Interpretation: - If \(\mathbf{W} = \sigma^2 \mathbf{I}\) (equal error variance across levels), the solution reduces to the ordinary least squares (OLS) reconciliation. - If error correlations are high, \(\mathbf{W}\) has large off-diagonal terms, and the reconciliation down-weights unreliable forecasts. - Minimizing the trace of the residual covariance ensures that the reconciled forecasts have minimum variance, making them robust.

30.10.3 A25.3 MASE: Derivation and Interpretation

The Mean Absolute Scaled Error is defined as: \[\text{MASE} = \frac{\text{MAE}}{\text{MAE}_{\text{seasonal naïve}}} = \frac{\frac{1}{n}\sum_{i=1}^{n} |y_i - \hat{y}_i|}{\frac{1}{n-m} \sum_{i=m+1}^{n} |y_i - y_{i-m}|}\]

where \(m\) is the seasonal period (e.g., \(m = 12\) for monthly data with annual seasonality).

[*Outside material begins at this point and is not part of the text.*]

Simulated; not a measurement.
{"formula": "Zr2SnC", "space_group": "P6_3/mmc", "property": "the elastic constants, and the bulk, shear and Young's moduli", "method": {"name": "small strains, starting from the crystal as relaxed in optB88-vdW", "program": "VASP 6.6.1", "run_in": "optB88-vdW", "as_run": ["VASP strained the relaxed crystal, in optB88-vdW."], "in_general": "The cell is strained slightly along each independent direction, its atoms are relaxed, and the elastic constants are read from the stresses, in the ground state's own method and magnetic order. The moduli are Hill's means for a dense polycrystal at 0 K. They say how a perfect crystal gives at first, and nothing of when it yields or breaks. Our DFT code, VASP or ABINIT gives the forces and stresses, and our own scripts fit the constants to them. Outside our DFT code they also relax the atoms, and they correct VASP's stress for its cutoff."}, "notes": ["VASP strained the relaxed crystal, in optB88-vdW."], "structure": {"cell": {"a": 3.385, "c": 14.61}, "sites": [["Zr", "4f", "1/3", "2/3", 0.5853], ["Sn", "2c", "1/3", "2/3", 0.25], ["C", "2a", 0, 0, 0]], "relaxed_in": "optB88-vdW", "starting_structure": "a calculated one from the Materials Project"}, "values": {"bulk_modulus_in_GPa": 132, "shear_modulus_in_GPa": 81, "Young's_modulus_in_GPa": 202}, "notes_on_the_results": {"notes": ["Elastic constants in GPa (atoms relaxed under strains of about 2%, x along a and y in the plane of a and b): C₁₁ = 229, C₁₂ = 69.7, C₁₃ = 88.5, C₃₃ = 237, C₄₄ = 90.0.", "A polycrystal, by Hill's mean: bulk modulus 132 GPa, shear modulus 81.3 GPa, Young's modulus 202 GPa, Poisson's ratio 0.24."]}, "run_times": {"this_calculation": ["The learned potential PET-OMat, finite-difference Hessian to precondition DFT's relaxation, 4 runs (8 atoms): 9 to 10 s each on 4 vCPUs (AMD EPYC), summing to 38 s.", "VASP, optB88-vdW relaxation in a fixed cell for the elastic constants, 4 runs (8 atoms, 2,000 k-points, 3 steps): 5.9 to 28 min each on 16 vCPUs, summing to 66 min.", "Together these used 18 vCPU-hours."]}}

Key properties: 1. Scale-independent: A MASE of 1.5 means the model is 50% worse than the seasonal naïve baseline, regardless of the data’s magnitude. Perfect for comparing forecasts across different series (e.g., sales in Nigeria vs. Ghana, which have vastly different scales). 2. Seasonal naïve baseline: The denominator uses the seasonal naïve forecast \(\hat{y}_{i, \text{naïve}} = y_{i-m}\). This is the most common business baseline and is hard to beat without more sophisticated methods. 3. Interpretation: - MASE < 1: Model outperforms seasonal naïve. - MASE = 1: Model equals seasonal naïve (no improvement). - MASE > 1: Model is worse than seasonal naïve (should be reconsidered).

For a perfectly constant series with no seasonality, the denominator becomes small or undefined, but this is rare in practice.

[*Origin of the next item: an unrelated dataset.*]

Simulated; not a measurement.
{"formula": "InI", "space_group": "Cmcm", "property": "infrared spectrum", "method": {"name": "r²SCAN+rVV10, from the harmonic vibrations at Γ and the Born charges, with the response to a field in r²SCAN", "program": "dft", "known_error": "In our tests of r²SCAN on 200 measured infrared and Raman lines of 41 crystals, half of the frequencies were within 1.6% and nine in ten within 7%, soft ones worst, but no intensity was compared with a measurement."}, "notes": ["By symmetry, the optical modes are 2Ag + 2B1g + 2B3g, seen in Raman spectra alone; and B1u + B2u + B3u, seen in infrared spectra alone.", "The lines are at their harmonic, transverse frequencies. Stability away from Γ wasn't calculated. Intensities are areas, averaged over directions and for a mole of the formula as it's written. A relative one has the largest as 100, and is null where symmetry forbids the line. Brackets give the direction of the field that is absorbed. Only the main shares of the kinetic energy are given.", "The values leave out spin–orbit coupling.", "The remaining notes are on the crystal's structure and ground state.", "The gap of a halide in r²SCAN+rVV10 is typically 25 to 35% too narrow, by our tests."], "caution": "Some of these results are doubtful; see the notes after them.", "values": {"infrared_active_lines": 3, "strongest_line_cm-1": 58, "its_intensity_km_per_mol": 113, "total_intensity_km_per_mol": 331, "highest_polar_longitudinal_frequency_cm-1": 111, "lines": [{"frequency_cm-1": 20, "symmetry": "B1g", "relative_intensity": null, "raman_active": true, "kinetic_energy": "In 97%"}, {"frequency_cm-1": 38, "symmetry": "B1u (∥ c)", "relative_intensity": 97, "raman_active": false, "kinetic_energy": "In 53%, I 47%"}, {"frequency_cm-1": 43, "symmetry": "B3g", "relative_intensity": null, "raman_active": true, "kinetic_energy": "In 74%, I 26%"}, {"frequency_cm-1": 50, "symmetry": "B3u (∥ a)", "relative_intensity": 96, "raman_active": false, "kinetic_energy": "In 53%, I 47%"}, {"frequency_cm-1": 58, "symmetry": "B2u (∥ b)", "relative_intensity": 100, "raman_active": false, "kinetic_energy": "In 53%, I 47%"}, {"frequency_cm-1": 59, "symmetry": "Ag", "relative_intensity": null, "raman_active": true, "kinetic_energy": "In 52%, I 48%"}, {"frequency_cm-1": 68, "symmetry": "B3g", "relative_intensity": null, "raman_active": true, "kinetic_energy": "I 74%, In 26%"}, {"frequency_cm-1": 69, "symmetry": "B1g", "relative_intensity": null, "raman_active": true, "kinetic_energy": "I 97%"}, {"frequency_cm-1": 89, "symmetry": "Ag", "relative_intensity": null, "raman_active": true, "kinetic_energy": "I 52%, In 48%"}]}, "structure": {"cell": {"a": 4.83, "b": 12.651, "c": 4.713}, "sites": [["In", "4c", 0, 0.0995, 0.25], ["I", "4c", 0, 0.353, 0.25]], "relaxed_in": "r²SCAN+rVV10", "starting_structure": "a measured one from the Crystallography Open Database"}, "ground_state": {"method": "r²SCAN+rVV10", "program": "dft", "energy_above_hull_meV_per_atom": 0, "magnetic_order": "none"}, "notes_on_the_results": {"notes": ["The second strongest line, at 38 cm⁻¹, is 97% as strong as the strongest, so a small error could make them change places.", "The Born charges, as means over directions and each element's atoms, are 2.61 for In and −2.61 for I.", "The remaining notes are on the crystal's structure and ground state.", "Learned potentials relaxed some other structures of this formula and put them higher, and DFT didn't calculate them, so one may still be lower."]}, "run_times": {"this_property": ["r²SCAN+rVV10 finite-difference Γ-point phonons with their ground state (4 atoms, 160 k-points): 14 s on 16 vCPUs (AMD EPYC).", "r²SCAN DFPT permittivity and Born charges with their ground state (4 atoms, 160 k-points, 720-point k-mesh for the density and further k-points of its own for the field's response): 2.4 min on 4 vCPUs (AMD EPYC).", "Together these used 13 vCPU-minutes."]}}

30.10.4 A25.4 Gradient Boosting and Feature Importance

In LightGBM, feature importance is computed as the sum of gain (reduction in loss) across all splits involving that feature: \[\text{Importance}_j = \sum_{t: \text{feature } j \text{ at split } t} \text{Gain}_t\]

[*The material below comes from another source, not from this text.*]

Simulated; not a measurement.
{"formula": "MgZn3Se4", "space_group": "P-43m", "property": "band gap", "method": {"name": "HSE06, without phonons or spin–orbit coupling, but for the values that name the coupling", "program": "dft", "known_error": "In our tests on 150 semiconductors to which it gave 1 to 4 eV, HSE06 missed the measured gap by 0.3 eV on average, and was up to about 1 eV too narrow in ionic ones."}, "notes": ["The change that spin–orbit coupling makes to the gap is from HSE06 made self-consistent with it.", "In our tests on 16 gaps under 4 eV, HSE06 with the coupling was 0.2 eV narrower than measured on average, and it can be 1 eV narrower in an ionic crystal."], "values": {"band_gap_eV": 2.64, "gap_type": "direct", "valence_top_at": "Γ", "conduction_bottom_at": "Γ", "least_direct_gap_eV": 2.64, "band_gap_with_spin_orbit_eV": 2.5, "least_direct_gap_with_spin_orbit_eV": 2.5}, "structure": {"cell": {"a": 5.738}, "sites": [["Mg", "1a", 0, 0, 0], ["Zn", "3c", 0, 0.5, 0.5], ["Se", "4e", 0.2562, 0.2562, 0.2562]], "relaxed_in": "r²SCAN", "starting_structure": "an ordered model of a disordered alloy, made by putting other elements into a structure from the Materials Project or the Crystallography Open Database and relaxing it with the learned potential PET-OMat"}, "ground_state": {"method": "r²SCAN", "program": "dft", "energy_above_hull_meV_per_atom": 14, "band_gap_eV": 2.13, "magnetic_order": "none"}, "run_times": {"this_property": ["HSE06 single point (8 atoms, 54 k-points): 7 s on 16 vCPUs (AMD EPYC).", "r²SCAN+SOC single point with band energies (8 atoms, 32 k-points, with a search for the band edges over many further k-points): 9 s on 16 vCPUs (AMD EPYC).", "HSE06+SOC single point (8 atoms, 54 k-points): 78 s on 16 vCPUs (AMD EPYC).", "Together these used 25 vCPU-minutes."]}}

where \(\text{Gain}_t\) for a regression split is: \[\text{Gain}_t = \frac{1}{2} \left[ \frac{(\sum_{i \in L} y_i)^2}{n_L} + \frac{(\sum_{i \in R} y_i)^2}{n_R} - \frac{(\sum_{i} y_i)^2}{n} \right]\]

\(L\) and \(R\) are the left and right child nodes; \(n_L, n_R\) are the number of samples in each.

Time Series Interpretation: High importance for lag features (lag1, lag7, lag30) indicates the model relies heavily on recent history. High importance for calendar dummies (month, quarter) indicates seasonal patterns. High importance for rolling statistics (ma7, std7) suggests volatility changes matter. A balanced importance profile implies the model captures multiple aspects of the time series (trend, seasonality, volatility), which is more robust than relying on a single feature.